Would you copy the full listing that follows without changing a thing?
INPUT FOR THIS TASK Start Marker
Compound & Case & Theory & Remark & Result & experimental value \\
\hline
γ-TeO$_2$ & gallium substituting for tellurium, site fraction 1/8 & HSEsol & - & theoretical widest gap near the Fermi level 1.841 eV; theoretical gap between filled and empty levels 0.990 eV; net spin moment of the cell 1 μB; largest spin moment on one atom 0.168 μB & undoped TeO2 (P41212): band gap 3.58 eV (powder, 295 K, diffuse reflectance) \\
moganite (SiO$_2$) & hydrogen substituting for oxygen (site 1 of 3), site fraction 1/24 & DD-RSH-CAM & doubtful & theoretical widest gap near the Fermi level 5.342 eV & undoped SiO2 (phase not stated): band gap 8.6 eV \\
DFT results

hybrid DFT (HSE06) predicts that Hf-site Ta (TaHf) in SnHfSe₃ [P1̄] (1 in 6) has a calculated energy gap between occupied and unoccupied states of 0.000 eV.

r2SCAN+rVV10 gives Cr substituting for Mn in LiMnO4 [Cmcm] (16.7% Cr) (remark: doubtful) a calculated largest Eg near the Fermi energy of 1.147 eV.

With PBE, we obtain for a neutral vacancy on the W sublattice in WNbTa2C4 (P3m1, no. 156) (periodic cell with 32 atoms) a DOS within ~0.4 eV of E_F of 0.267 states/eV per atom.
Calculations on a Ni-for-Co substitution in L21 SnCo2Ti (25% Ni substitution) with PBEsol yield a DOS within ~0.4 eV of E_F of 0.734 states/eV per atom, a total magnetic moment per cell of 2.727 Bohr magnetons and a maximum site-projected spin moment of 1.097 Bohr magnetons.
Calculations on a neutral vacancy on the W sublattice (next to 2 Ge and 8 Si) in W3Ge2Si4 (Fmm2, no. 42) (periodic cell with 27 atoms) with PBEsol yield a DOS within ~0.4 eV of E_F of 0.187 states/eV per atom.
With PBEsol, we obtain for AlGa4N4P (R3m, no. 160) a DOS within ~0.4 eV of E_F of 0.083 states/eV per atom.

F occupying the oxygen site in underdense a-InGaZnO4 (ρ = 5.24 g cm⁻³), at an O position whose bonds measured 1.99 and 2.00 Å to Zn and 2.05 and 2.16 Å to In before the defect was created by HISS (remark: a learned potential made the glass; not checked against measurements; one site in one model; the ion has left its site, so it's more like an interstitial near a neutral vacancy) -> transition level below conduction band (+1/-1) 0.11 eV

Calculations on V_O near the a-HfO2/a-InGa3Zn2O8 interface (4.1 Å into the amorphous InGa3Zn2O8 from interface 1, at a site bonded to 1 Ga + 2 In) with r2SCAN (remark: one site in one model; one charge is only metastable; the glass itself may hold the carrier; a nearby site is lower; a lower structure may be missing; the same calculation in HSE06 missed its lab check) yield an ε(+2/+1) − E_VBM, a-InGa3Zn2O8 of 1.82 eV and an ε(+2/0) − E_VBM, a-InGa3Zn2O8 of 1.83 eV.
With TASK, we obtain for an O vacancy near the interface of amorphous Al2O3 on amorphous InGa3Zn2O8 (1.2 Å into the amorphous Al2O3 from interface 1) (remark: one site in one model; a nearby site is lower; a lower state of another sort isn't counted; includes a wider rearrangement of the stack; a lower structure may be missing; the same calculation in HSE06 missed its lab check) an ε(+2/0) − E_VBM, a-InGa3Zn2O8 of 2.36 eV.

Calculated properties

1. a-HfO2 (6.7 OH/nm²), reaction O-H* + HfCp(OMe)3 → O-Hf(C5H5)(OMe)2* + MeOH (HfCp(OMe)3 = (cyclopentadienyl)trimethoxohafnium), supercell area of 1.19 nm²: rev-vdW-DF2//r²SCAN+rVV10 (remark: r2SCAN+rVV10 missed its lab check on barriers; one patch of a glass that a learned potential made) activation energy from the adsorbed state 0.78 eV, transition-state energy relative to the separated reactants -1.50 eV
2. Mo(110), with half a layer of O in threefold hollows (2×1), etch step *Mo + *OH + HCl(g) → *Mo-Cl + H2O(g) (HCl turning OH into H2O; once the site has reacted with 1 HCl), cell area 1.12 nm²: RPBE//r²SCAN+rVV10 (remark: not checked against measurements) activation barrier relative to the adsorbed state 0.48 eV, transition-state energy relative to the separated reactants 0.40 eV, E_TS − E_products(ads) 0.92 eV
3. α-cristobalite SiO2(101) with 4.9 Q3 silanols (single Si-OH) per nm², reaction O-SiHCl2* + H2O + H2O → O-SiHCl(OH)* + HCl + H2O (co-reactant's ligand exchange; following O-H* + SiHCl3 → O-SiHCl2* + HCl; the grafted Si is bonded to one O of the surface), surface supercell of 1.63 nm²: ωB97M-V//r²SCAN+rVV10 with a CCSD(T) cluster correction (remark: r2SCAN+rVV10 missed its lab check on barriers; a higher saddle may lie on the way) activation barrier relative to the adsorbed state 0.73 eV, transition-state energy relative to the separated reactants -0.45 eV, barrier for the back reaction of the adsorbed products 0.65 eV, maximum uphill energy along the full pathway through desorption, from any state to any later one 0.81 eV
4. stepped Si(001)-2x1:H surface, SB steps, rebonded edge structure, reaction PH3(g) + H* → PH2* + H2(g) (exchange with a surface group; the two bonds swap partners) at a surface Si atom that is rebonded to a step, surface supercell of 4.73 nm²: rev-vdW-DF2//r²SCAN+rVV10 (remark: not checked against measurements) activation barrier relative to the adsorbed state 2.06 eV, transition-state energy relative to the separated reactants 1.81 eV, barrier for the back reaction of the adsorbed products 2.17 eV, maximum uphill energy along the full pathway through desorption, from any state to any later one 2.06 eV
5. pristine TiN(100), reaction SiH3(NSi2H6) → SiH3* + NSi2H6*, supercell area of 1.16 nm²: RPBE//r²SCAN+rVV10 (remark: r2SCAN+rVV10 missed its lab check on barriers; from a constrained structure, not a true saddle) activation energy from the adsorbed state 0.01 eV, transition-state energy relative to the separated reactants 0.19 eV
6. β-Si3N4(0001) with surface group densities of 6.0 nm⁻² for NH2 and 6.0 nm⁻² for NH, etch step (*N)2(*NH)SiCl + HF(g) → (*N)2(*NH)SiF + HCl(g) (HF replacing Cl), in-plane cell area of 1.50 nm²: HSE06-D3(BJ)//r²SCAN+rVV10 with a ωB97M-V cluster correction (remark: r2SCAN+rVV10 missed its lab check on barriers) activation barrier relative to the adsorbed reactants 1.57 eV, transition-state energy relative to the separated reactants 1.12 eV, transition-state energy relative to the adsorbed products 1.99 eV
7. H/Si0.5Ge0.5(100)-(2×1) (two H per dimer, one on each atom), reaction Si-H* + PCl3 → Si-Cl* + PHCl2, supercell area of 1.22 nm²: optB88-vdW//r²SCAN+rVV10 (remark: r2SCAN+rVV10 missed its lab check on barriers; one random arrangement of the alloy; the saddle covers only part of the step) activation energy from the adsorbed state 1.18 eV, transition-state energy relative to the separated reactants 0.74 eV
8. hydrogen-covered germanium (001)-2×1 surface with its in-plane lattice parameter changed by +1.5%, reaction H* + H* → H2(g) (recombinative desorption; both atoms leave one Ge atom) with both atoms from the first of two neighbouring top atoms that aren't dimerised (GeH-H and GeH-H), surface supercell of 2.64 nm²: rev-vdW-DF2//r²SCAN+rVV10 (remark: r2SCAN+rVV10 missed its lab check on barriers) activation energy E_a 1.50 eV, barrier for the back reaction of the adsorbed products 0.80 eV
INPUT FOR THIS TASK End Marker
§ SOLUTION TO THIS PROBLEM:
Compound & Case & Theory & Remark & Result & experimental value \\
\hline
γ-TeO$_2$ & gallium substituting for tellurium, site fraction 1/8 & HSEsol & - & theoretical widest gap near the Fermi level 1.841 eV; theoretical gap between filled and empty levels 0.990 eV; net spin moment of the cell 1 μB; largest spin moment on one atom 0.168 μB & undoped TeO2 (P41212): band gap 3.58 eV (powder, 295 K, diffuse reflectance) \\
moganite (SiO$_2$) & hydrogen substituting for oxygen (site 1 of 3), site fraction 1/24 & DD-RSH-CAM & doubtful & theoretical widest gap near the Fermi level 5.342 eV & undoped SiO2 (phase not stated): band gap 8.6 eV \\
DFT results

hybrid DFT (HSE06) predicts that Hf-site Ta (TaHf) in SnHfSe₃ [P1̄] (1 in 6) has a calculated energy gap between occupied and unoccupied states of 0.000 eV.

r2SCAN+rVV10 gives Cr substituting for Mn in LiMnO4 [Cmcm] (16.7% Cr) (remark: doubtful) a calculated largest Eg near the Fermi energy of 1.147 eV.

With PBE, we obtain for a neutral vacancy on the W sublattice in WNbTa2C4 (P3m1, no. 156) (periodic cell with 32 atoms) a DOS within ~0.4 eV of E_F of 0.267 states/eV per atom.
Calculations on a Ni-for-Co substitution in L21 SnCo2Ti (25% Ni substitution) with PBEsol yield a DOS within ~0.4 eV of E_F of 0.734 states/eV per atom, a total magnetic moment per cell of 2.727 Bohr magnetons and a maximum site-projected spin moment of 1.097 Bohr magnetons.
Calculations on a neutral vacancy on the W sublattice (next to 2 Ge and 8 Si) in W3Ge2Si4 (Fmm2, no. 42) (periodic cell with 27 atoms) with PBEsol yield a DOS within ~0.4 eV of E_F of 0.187 states/eV per atom.
With PBEsol, we obtain for AlGa4N4P (R3m, no. 160) a DOS within ~0.4 eV of E_F of 0.083 states/eV per atom.

F occupying the oxygen site in underdense a-InGaZnO4 (ρ = 5.24 g cm⁻³), at an O position whose bonds measured 1.99 and 2.00 Å to Zn and 2.05 and 2.16 Å to In before the defect was created by HISS (remark: a learned potential made the glass; not checked against measurements; one site in one model; the ion has left its site, so it's more like an interstitial near a neutral vacancy) -> transition level below conduction band (+1/-1) 0.11 eV

Calculations on V_O near the a-HfO2/a-InGa3Zn2O8 interface (4.1 Å into the amorphous InGa3Zn2O8 from interface 1, at a site bonded to 1 Ga + 2 In) with r2SCAN (remark: one site in one model; one charge is only metastable; the glass itself may hold the carrier; a nearby site is lower; a lower structure may be missing; the same calculation in HSE06 missed its lab check) yield an ε(+2/+1) − E_VBM, a-InGa3Zn2O8 of 1.82 eV and an ε(+2/0) − E_VBM, a-InGa3Zn2O8 of 1.83 eV.
With TASK, we obtain for an O vacancy near the interface of amorphous Al2O3 on amorphous InGa3Zn2O8 (1.2 Å into the amorphous Al2O3 from interface 1) (remark: one site in one model; a nearby site is lower; a lower state of another sort isn't counted; includes a wider rearrangement of the stack; a lower structure may be missing; the same calculation in HSE06 missed its lab check) an ε(+2/0) − E_VBM, a-InGa3Zn2O8 of 2.36 eV.

Calculated properties

1. a-HfO2 (6.7 OH/nm²), reaction O-H* + HfCp(OMe)3 → O-Hf(C5H5)(OMe)2* + MeOH (HfCp(OMe)3 = (cyclopentadienyl)trimethoxohafnium), supercell area of 1.19 nm²: rev-vdW-DF2//r²SCAN+rVV10 (remark: r2SCAN+rVV10 missed its lab check on barriers; one patch of a glass that a learned potential made) activation energy from the adsorbed state 0.78 eV, transition-state energy relative to the separated reactants -1.50 eV
2. Mo(110), with half a layer of O in threefold hollows (2×1), etch step *Mo + *OH + HCl(g) → *Mo-Cl + H2O(g) (HCl turning OH into H2O; once the site has reacted with 1 HCl), cell area 1.12 nm²: RPBE//r²SCAN+rVV10 (remark: not checked against measurements) activation barrier relative to the adsorbed state 0.48 eV, transition-state energy relative to the separated reactants 0.40 eV, E_TS − E_products(ads) 0.92 eV
3. α-cristobalite SiO2(101) with 4.9 Q3 silanols (single Si-OH) per nm², reaction O-SiHCl2* + H2O + H2O → O-SiHCl(OH)* + HCl + H2O (co-reactant's ligand exchange; following O-H* + SiHCl3 → O-SiHCl2* + HCl; the grafted Si is bonded to one O of the surface), surface supercell of 1.63 nm²: ωB97M-V//r²SCAN+rVV10 with a CCSD(T) cluster correction (remark: r2SCAN+rVV10 missed its lab check on barriers; a higher saddle may lie on the way) activation barrier relative to the adsorbed state 0.73 eV, transition-state energy relative to the separated reactants -0.45 eV, barrier for the back reaction of the adsorbed products 0.65 eV, maximum uphill energy along the full pathway through desorption, from any state to any later one 0.81 eV
4. stepped Si(001)-2x1:H surface, SB steps, rebonded edge structure, reaction PH3(g) + H* → PH2* + H2(g) (exchange with a surface group; the two bonds swap partners) at a surface Si atom that is rebonded to a step, surface supercell of 4.73 nm²: rev-vdW-DF2//r²SCAN+rVV10 (remark: not checked against measurements) activation barrier relative to the adsorbed state 2.06 eV, transition-state energy relative to the separated reactants 1.81 eV, barrier for the back reaction of the adsorbed products 2.17 eV, maximum uphill energy along the full pathway through desorption, from any state to any later one 2.06 eV
5. pristine TiN(100), reaction SiH3(NSi2H6) → SiH3* + NSi2H6*, supercell area of 1.16 nm²: RPBE//r²SCAN+rVV10 (remark: r2SCAN+rVV10 missed its lab check on barriers; from a constrained structure, not a true saddle) activation energy from the adsorbed state 0.01 eV, transition-state energy relative to the separated reactants 0.19 eV
6. β-Si3N4(0001) with surface group densities of 6.0 nm⁻² for NH2 and 6.0 nm⁻² for NH, etch step (*N)2(*NH)SiCl + HF(g) → (*N)2(*NH)SiF + HCl(g) (HF replacing Cl), in-plane cell area of 1.50 nm²: HSE06-D3(BJ)//r²SCAN+rVV10 with a ωB97M-V cluster correction (remark: r2SCAN+rVV10 missed its lab check on barriers) activation barrier relative to the adsorbed reactants 1.57 eV, transition-state energy relative to the separated reactants 1.12 eV, transition-state energy relative to the adsorbed products 1.99 eV
7. H/Si0.5Ge0.5(100)-(2×1) (two H per dimer, one on each atom), reaction Si-H* + PCl3 → Si-Cl* + PHCl2, supercell area of 1.22 nm²: optB88-vdW//r²SCAN+rVV10 (remark: r2SCAN+rVV10 missed its lab check on barriers; one random arrangement of the alloy; the saddle covers only part of the step) activation energy from the adsorbed state 1.18 eV, transition-state energy relative to the separated reactants 0.74 eV
8. hydrogen-covered germanium (001)-2×1 surface with its in-plane lattice parameter changed by +1.5%, reaction H* + H* → H2(g) (recombinative desorption; both atoms leave one Ge atom) with both atoms from the first of two neighbouring top atoms that aren't dimerised (GeH-H and GeH-H), surface supercell of 2.64 nm²: rev-vdW-DF2//r²SCAN+rVV10 (remark: r2SCAN+rVV10 missed its lab check on barriers) activation energy E_a 1.50 eV, barrier for the back reaction of the adsorbed products 0.80 eV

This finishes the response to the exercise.